**TO DO**: Give again, word for word, each line below starting at the one that contains "trigonal Na2LiClBr2 (P3m1)" and ending at the one that contains "tetragonal rutile SnO2, +3.6%".
#### DATASET RECORDS
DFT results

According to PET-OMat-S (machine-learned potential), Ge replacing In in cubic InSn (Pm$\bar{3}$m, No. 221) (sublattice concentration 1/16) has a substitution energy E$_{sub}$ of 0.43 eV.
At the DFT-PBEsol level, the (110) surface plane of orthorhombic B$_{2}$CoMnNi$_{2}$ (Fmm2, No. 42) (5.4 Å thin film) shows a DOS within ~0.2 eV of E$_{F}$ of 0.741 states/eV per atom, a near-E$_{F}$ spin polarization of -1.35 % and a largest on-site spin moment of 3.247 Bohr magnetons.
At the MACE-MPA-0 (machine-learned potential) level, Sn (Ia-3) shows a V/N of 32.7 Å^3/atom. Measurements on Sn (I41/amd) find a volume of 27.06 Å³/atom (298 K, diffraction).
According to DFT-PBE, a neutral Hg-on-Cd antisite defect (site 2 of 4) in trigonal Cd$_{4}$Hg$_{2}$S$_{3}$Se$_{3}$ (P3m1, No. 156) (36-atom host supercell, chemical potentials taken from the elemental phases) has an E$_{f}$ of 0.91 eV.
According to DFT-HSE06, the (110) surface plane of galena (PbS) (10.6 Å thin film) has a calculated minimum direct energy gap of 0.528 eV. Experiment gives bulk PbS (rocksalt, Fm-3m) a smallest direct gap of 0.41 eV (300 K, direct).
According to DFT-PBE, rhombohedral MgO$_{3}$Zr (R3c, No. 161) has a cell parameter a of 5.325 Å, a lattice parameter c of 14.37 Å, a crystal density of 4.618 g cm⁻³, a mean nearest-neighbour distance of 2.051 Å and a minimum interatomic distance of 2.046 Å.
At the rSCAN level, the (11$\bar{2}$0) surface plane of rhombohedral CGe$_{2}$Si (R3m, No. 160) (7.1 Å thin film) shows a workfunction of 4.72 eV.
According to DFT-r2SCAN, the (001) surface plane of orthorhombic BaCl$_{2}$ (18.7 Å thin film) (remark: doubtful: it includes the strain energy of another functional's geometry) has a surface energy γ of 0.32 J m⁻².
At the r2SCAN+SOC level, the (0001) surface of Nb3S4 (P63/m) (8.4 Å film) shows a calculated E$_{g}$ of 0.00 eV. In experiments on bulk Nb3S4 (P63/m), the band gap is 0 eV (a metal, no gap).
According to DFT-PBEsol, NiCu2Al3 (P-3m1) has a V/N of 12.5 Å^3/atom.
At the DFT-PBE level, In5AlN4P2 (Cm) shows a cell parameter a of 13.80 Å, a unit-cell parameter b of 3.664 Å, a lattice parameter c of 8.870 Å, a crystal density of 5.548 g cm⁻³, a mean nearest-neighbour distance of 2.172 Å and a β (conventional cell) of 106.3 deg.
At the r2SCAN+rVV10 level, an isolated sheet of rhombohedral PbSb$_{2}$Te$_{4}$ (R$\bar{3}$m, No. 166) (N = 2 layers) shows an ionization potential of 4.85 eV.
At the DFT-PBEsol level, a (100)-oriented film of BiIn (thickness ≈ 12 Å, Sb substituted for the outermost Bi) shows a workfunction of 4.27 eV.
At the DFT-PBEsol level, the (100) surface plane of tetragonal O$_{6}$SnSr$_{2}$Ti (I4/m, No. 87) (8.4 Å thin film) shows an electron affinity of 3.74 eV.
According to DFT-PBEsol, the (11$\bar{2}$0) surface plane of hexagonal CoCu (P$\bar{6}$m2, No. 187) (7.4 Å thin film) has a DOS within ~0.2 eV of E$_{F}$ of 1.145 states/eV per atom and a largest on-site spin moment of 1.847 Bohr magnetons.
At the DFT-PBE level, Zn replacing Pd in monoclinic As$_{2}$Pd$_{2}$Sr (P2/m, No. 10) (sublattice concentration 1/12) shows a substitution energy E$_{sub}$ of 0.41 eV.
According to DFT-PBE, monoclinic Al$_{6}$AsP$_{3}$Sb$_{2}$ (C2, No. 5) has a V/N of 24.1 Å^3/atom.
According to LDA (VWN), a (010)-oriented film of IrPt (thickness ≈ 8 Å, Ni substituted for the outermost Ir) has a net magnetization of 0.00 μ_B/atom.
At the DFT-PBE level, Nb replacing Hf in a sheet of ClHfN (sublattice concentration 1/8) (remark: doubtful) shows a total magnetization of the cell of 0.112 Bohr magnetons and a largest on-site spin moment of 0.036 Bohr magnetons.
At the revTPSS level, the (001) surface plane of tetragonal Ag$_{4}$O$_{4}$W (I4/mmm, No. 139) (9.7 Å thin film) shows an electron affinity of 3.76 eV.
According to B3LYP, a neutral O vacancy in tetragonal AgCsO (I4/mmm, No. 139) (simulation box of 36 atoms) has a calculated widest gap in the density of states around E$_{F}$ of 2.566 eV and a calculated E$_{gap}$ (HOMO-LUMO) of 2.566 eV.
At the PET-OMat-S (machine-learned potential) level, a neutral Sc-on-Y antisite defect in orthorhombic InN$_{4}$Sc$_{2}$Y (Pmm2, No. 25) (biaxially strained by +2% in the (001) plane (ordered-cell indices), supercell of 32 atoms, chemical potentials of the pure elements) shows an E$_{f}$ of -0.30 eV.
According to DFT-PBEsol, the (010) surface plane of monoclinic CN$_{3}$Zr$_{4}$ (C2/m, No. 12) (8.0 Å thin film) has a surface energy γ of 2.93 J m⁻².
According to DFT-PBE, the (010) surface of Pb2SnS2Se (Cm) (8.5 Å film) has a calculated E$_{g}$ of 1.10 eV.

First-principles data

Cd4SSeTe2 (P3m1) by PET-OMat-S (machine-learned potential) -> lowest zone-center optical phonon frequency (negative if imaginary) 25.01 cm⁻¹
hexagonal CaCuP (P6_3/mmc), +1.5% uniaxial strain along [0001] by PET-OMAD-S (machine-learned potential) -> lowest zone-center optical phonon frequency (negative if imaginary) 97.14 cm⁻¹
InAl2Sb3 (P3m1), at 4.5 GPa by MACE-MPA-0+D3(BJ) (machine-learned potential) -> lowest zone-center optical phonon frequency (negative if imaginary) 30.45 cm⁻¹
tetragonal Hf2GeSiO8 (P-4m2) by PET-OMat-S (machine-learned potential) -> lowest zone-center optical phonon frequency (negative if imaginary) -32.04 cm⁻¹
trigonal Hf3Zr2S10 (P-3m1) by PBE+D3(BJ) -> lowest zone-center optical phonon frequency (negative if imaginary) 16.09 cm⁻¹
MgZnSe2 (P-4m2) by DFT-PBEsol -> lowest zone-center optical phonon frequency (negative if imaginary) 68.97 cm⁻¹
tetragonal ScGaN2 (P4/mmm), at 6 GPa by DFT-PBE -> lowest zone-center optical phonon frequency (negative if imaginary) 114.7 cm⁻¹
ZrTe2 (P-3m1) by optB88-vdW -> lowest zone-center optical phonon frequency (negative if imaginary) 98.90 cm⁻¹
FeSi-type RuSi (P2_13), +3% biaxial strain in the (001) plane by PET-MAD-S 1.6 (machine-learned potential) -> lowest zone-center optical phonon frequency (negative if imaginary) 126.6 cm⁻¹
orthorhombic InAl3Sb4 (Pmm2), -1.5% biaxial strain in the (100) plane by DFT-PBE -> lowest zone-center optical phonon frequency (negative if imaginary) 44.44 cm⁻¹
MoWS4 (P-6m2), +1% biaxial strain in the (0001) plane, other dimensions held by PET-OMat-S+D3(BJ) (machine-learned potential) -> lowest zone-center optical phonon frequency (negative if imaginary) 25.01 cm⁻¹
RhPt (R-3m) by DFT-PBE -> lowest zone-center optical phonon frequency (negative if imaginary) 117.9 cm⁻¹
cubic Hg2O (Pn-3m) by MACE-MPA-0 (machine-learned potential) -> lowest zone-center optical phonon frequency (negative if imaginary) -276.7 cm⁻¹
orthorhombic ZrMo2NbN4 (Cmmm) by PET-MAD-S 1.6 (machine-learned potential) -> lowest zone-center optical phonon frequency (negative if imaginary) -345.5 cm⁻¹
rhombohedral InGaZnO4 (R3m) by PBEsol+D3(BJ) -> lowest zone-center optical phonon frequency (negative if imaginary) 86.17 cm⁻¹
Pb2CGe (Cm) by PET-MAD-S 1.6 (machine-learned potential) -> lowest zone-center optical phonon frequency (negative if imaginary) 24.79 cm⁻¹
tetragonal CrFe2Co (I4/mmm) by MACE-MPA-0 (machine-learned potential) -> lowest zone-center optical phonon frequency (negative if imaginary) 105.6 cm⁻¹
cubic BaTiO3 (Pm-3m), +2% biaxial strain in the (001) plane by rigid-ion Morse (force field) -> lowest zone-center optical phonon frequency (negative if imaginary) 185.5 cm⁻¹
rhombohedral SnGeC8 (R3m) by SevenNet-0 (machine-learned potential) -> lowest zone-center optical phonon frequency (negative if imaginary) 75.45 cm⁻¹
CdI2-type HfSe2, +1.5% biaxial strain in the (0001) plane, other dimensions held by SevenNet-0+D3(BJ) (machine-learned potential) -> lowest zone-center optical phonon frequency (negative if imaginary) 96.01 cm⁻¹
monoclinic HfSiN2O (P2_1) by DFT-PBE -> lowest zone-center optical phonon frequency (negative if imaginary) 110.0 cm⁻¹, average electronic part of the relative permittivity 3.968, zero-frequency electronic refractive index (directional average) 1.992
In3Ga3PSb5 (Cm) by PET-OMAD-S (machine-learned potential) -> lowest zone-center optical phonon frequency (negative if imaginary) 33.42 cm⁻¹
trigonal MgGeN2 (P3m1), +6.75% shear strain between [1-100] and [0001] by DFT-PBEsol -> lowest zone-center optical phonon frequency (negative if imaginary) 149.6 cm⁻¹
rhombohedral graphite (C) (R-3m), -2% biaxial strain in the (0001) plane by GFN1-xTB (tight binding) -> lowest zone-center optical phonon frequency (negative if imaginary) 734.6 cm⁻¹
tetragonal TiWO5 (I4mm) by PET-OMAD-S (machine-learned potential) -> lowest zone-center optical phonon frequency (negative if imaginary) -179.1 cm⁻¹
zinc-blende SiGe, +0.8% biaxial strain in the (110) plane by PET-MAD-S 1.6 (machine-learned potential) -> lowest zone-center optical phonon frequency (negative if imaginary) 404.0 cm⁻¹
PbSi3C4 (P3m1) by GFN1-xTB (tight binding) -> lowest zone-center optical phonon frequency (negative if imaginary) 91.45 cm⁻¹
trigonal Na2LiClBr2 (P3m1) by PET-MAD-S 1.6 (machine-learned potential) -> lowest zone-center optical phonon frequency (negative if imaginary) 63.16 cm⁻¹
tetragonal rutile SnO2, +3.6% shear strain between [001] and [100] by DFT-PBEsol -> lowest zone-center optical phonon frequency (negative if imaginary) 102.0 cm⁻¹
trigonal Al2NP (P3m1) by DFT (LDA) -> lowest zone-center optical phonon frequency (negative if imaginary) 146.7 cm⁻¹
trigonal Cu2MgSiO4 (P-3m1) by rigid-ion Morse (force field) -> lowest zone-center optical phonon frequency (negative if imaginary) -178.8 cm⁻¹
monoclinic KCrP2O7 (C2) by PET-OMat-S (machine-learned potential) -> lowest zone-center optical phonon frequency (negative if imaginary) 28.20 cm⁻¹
########
#### DATASET RECORDS
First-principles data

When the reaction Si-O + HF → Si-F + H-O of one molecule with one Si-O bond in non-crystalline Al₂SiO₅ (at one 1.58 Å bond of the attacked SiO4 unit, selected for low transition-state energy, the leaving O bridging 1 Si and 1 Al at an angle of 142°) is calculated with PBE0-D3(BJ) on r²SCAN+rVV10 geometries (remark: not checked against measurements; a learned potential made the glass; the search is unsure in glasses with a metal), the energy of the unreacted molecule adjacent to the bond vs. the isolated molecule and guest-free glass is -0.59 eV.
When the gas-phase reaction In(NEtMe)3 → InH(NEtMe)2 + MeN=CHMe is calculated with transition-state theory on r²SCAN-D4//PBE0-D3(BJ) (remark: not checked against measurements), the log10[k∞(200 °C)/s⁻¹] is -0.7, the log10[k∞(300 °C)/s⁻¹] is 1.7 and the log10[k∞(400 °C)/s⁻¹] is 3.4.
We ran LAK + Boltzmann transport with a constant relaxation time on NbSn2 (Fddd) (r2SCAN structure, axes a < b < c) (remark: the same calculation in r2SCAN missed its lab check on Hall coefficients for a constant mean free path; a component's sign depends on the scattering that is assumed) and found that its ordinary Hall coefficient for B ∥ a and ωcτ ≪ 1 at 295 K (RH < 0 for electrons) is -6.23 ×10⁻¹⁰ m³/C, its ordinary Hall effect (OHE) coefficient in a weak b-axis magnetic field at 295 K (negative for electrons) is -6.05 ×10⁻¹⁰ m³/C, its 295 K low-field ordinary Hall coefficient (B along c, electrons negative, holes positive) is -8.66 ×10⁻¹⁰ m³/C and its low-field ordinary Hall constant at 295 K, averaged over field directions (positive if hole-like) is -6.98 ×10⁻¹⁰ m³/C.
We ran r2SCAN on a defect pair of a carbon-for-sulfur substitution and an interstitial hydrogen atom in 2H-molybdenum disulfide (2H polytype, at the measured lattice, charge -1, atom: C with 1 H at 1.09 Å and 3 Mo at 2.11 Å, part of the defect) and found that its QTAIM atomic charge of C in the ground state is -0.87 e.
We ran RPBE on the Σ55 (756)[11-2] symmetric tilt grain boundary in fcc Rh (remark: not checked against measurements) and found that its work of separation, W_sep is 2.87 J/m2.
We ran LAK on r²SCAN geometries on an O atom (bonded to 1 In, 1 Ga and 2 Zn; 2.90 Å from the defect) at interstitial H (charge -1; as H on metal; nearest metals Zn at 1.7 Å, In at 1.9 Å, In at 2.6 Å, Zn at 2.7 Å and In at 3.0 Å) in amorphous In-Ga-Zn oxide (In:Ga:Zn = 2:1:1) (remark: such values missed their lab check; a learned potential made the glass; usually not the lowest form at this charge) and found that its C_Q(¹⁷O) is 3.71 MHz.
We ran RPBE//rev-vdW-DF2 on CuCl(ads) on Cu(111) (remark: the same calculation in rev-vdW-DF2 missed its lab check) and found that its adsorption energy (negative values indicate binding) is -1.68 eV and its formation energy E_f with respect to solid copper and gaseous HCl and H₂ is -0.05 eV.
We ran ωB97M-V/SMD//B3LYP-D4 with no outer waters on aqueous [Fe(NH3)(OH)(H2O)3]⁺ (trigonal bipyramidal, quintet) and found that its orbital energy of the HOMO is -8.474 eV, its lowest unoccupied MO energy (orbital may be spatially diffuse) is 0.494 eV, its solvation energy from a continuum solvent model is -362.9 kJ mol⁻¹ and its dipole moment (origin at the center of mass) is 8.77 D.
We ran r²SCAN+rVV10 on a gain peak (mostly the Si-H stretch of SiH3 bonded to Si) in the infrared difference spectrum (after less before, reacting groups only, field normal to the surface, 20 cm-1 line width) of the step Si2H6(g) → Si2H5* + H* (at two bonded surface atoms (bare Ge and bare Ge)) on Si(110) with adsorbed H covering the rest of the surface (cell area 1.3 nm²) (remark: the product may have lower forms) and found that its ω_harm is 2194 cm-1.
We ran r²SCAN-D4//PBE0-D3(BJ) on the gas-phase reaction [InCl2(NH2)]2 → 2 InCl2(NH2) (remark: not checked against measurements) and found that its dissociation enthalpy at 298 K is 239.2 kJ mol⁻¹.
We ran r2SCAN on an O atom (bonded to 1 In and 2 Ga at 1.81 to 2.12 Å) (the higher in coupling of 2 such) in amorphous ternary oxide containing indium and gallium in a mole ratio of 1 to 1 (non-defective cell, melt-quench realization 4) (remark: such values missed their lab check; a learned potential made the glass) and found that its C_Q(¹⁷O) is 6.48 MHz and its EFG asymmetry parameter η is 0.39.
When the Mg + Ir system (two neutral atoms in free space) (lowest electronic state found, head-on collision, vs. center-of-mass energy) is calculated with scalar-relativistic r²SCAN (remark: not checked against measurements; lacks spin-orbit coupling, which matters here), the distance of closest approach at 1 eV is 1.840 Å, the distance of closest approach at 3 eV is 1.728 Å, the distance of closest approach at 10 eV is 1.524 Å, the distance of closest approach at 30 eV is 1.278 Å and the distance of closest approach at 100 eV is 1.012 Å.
########
**EXERCISE ANSWER**:
trigonal Na2LiClBr2 (P3m1) by PET-MAD-S 1.6 (machine-learned potential) -> lowest zone-center optical phonon frequency (negative if imaginary) 63.16 cm⁻¹
tetragonal rutile SnO2, +3.6% shear strain between [001] and [100] by DFT-PBEsol -> lowest zone-center optical phonon frequency (negative if imaginary) 102.0 cm⁻¹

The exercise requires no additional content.